→ TASK BRIEF:
In the data that follows, count the lines where "from" appears, and write only the number.

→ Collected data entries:
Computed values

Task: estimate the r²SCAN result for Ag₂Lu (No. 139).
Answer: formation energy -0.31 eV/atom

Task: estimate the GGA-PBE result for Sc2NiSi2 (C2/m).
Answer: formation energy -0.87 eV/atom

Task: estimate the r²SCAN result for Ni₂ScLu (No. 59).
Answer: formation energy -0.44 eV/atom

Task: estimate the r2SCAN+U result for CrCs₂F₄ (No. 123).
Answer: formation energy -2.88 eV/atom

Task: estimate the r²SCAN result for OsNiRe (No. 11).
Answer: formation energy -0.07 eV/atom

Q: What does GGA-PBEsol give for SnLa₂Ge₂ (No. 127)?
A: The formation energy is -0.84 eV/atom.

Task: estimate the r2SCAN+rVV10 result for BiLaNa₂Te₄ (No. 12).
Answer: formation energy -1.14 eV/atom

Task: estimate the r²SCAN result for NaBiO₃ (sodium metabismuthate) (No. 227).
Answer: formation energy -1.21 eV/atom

--

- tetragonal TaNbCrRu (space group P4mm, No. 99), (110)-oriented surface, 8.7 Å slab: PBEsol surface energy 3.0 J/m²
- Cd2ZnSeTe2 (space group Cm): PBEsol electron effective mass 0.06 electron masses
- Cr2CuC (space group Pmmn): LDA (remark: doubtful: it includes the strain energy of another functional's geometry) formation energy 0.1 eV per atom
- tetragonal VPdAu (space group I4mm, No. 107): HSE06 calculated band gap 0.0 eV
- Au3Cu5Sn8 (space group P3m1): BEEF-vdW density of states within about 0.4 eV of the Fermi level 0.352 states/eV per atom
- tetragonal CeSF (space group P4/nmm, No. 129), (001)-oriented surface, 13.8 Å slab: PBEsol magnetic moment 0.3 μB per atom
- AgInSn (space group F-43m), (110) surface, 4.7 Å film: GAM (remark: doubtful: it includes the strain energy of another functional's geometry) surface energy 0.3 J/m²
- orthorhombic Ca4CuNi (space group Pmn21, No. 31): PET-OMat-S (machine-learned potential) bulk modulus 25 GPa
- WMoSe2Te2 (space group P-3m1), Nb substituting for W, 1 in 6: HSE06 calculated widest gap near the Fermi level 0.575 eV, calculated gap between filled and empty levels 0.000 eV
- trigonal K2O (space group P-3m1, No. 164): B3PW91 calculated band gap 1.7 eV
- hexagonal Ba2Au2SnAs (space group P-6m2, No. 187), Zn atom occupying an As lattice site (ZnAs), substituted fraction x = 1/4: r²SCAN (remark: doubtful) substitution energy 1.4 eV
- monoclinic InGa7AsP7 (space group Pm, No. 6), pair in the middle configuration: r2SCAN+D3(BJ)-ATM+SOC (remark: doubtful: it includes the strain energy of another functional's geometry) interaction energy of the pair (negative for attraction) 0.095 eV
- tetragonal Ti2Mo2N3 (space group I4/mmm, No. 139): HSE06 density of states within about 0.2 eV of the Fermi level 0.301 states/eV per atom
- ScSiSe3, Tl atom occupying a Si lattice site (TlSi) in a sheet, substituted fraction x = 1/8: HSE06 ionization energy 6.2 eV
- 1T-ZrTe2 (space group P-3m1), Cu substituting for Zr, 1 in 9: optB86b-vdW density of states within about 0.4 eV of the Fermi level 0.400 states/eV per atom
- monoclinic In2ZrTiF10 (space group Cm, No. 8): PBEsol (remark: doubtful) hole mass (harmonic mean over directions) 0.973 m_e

* * *

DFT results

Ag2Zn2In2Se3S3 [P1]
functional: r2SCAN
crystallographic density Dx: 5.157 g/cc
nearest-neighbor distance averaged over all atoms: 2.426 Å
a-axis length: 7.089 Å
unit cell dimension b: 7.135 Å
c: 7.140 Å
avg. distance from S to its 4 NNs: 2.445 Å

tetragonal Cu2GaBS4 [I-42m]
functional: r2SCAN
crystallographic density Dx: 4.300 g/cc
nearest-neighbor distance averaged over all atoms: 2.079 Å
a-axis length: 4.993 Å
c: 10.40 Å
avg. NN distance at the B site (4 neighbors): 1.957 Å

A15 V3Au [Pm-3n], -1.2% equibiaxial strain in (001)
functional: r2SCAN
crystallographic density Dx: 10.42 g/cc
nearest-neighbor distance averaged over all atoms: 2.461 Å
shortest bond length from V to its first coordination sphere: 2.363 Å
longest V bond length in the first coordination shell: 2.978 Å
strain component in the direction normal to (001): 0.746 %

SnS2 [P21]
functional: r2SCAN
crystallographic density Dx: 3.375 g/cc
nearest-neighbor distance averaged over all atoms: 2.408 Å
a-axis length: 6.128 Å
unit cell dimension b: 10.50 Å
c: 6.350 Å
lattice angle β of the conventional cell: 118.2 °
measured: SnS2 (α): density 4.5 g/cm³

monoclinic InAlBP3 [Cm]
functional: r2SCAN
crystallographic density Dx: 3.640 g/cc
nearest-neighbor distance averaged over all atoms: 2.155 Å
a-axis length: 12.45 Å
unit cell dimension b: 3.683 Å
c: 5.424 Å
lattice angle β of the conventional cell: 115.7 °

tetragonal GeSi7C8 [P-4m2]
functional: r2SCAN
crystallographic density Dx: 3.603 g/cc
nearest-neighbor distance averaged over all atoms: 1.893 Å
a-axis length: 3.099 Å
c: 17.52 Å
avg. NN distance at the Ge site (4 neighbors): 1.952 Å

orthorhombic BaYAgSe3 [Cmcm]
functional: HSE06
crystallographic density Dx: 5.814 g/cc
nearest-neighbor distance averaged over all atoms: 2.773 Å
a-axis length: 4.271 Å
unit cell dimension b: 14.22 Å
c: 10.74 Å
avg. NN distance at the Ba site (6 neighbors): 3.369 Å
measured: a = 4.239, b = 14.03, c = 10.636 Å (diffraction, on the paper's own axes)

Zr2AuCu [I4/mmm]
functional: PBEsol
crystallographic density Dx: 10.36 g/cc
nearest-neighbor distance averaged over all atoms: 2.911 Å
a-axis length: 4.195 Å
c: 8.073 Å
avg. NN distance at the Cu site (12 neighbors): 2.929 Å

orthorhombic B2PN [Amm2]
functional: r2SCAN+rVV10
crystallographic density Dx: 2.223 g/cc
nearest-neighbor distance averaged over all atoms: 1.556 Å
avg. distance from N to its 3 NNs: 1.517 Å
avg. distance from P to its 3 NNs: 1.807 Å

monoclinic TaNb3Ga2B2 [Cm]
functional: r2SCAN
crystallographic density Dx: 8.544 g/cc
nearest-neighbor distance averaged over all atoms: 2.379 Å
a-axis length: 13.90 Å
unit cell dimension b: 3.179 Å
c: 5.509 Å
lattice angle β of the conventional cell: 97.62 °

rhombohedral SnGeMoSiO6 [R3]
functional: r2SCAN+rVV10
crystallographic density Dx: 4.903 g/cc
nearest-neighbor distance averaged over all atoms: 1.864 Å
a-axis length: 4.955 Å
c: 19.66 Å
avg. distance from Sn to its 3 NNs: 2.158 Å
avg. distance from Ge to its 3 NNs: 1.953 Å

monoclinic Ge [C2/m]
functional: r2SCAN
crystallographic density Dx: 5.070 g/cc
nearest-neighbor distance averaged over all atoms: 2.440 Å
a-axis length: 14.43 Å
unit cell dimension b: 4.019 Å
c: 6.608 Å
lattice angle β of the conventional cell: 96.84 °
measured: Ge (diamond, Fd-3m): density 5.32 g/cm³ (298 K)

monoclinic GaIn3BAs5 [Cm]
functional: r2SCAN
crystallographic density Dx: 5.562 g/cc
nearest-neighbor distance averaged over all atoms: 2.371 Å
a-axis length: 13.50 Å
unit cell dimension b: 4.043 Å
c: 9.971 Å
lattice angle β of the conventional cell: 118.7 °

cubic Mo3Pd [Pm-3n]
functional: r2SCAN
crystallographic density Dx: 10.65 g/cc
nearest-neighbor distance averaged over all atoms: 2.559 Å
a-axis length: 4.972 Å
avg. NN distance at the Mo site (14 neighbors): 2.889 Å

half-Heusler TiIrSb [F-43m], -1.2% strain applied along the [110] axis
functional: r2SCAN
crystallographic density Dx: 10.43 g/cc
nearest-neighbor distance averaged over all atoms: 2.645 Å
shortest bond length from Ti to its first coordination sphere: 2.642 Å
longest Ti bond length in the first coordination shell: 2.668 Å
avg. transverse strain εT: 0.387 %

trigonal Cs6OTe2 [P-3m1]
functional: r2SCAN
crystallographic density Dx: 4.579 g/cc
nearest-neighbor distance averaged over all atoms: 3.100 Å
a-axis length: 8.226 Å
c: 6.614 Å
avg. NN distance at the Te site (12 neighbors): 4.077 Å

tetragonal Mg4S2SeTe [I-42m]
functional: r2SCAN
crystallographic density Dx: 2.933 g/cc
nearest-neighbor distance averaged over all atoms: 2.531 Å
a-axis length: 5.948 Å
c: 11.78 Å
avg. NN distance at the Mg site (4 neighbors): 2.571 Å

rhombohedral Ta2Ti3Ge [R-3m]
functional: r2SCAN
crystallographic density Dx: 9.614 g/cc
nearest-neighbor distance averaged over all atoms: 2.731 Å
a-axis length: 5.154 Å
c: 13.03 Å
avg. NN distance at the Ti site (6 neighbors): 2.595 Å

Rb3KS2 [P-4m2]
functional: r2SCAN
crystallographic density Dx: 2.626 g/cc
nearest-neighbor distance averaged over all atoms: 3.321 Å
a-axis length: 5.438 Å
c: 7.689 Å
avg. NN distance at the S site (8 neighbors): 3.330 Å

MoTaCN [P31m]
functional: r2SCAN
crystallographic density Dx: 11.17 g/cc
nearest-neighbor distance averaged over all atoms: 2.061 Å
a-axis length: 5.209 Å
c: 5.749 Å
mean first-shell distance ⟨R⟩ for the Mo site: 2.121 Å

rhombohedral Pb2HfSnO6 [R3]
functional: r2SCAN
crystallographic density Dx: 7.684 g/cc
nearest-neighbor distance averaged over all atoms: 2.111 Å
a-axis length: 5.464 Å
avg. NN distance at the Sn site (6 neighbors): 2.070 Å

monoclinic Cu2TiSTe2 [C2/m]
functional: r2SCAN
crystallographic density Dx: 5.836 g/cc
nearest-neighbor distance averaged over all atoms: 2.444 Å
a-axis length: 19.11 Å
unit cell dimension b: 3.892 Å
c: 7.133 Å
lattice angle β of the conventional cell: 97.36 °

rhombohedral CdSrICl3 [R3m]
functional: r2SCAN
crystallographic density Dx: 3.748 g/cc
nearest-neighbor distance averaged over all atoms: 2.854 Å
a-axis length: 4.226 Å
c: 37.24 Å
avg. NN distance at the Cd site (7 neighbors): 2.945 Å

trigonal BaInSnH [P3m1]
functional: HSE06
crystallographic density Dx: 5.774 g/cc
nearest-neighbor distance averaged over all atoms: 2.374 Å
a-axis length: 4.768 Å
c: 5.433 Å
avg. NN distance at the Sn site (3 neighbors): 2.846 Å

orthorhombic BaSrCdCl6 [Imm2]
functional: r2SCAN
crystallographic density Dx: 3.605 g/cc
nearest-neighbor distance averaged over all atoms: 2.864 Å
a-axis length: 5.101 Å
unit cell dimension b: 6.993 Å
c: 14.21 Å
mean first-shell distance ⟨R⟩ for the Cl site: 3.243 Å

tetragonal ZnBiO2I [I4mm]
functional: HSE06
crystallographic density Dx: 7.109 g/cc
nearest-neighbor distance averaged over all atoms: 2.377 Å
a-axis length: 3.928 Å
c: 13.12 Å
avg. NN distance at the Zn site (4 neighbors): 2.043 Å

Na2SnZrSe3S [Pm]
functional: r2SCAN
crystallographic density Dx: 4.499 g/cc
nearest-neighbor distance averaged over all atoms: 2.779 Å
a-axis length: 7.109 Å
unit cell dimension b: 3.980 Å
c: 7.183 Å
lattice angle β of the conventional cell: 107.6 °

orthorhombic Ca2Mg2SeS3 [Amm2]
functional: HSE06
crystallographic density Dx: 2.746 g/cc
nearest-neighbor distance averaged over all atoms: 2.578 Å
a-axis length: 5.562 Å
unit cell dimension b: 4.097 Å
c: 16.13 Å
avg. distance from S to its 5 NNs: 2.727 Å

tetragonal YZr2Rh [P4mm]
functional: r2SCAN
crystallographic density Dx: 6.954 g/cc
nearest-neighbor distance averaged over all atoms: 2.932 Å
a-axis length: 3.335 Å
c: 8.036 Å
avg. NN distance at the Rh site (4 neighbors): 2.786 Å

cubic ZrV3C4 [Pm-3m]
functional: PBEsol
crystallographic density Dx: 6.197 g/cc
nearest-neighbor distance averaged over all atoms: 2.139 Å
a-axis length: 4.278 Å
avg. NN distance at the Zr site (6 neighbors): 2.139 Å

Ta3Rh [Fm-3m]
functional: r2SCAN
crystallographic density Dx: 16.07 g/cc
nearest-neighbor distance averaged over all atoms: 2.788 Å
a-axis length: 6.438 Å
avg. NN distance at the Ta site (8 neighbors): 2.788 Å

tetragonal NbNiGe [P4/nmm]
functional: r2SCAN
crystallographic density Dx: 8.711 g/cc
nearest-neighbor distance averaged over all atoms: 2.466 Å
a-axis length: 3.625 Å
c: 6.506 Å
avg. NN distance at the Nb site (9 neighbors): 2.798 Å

→ EXPECTED OUTPUT:
8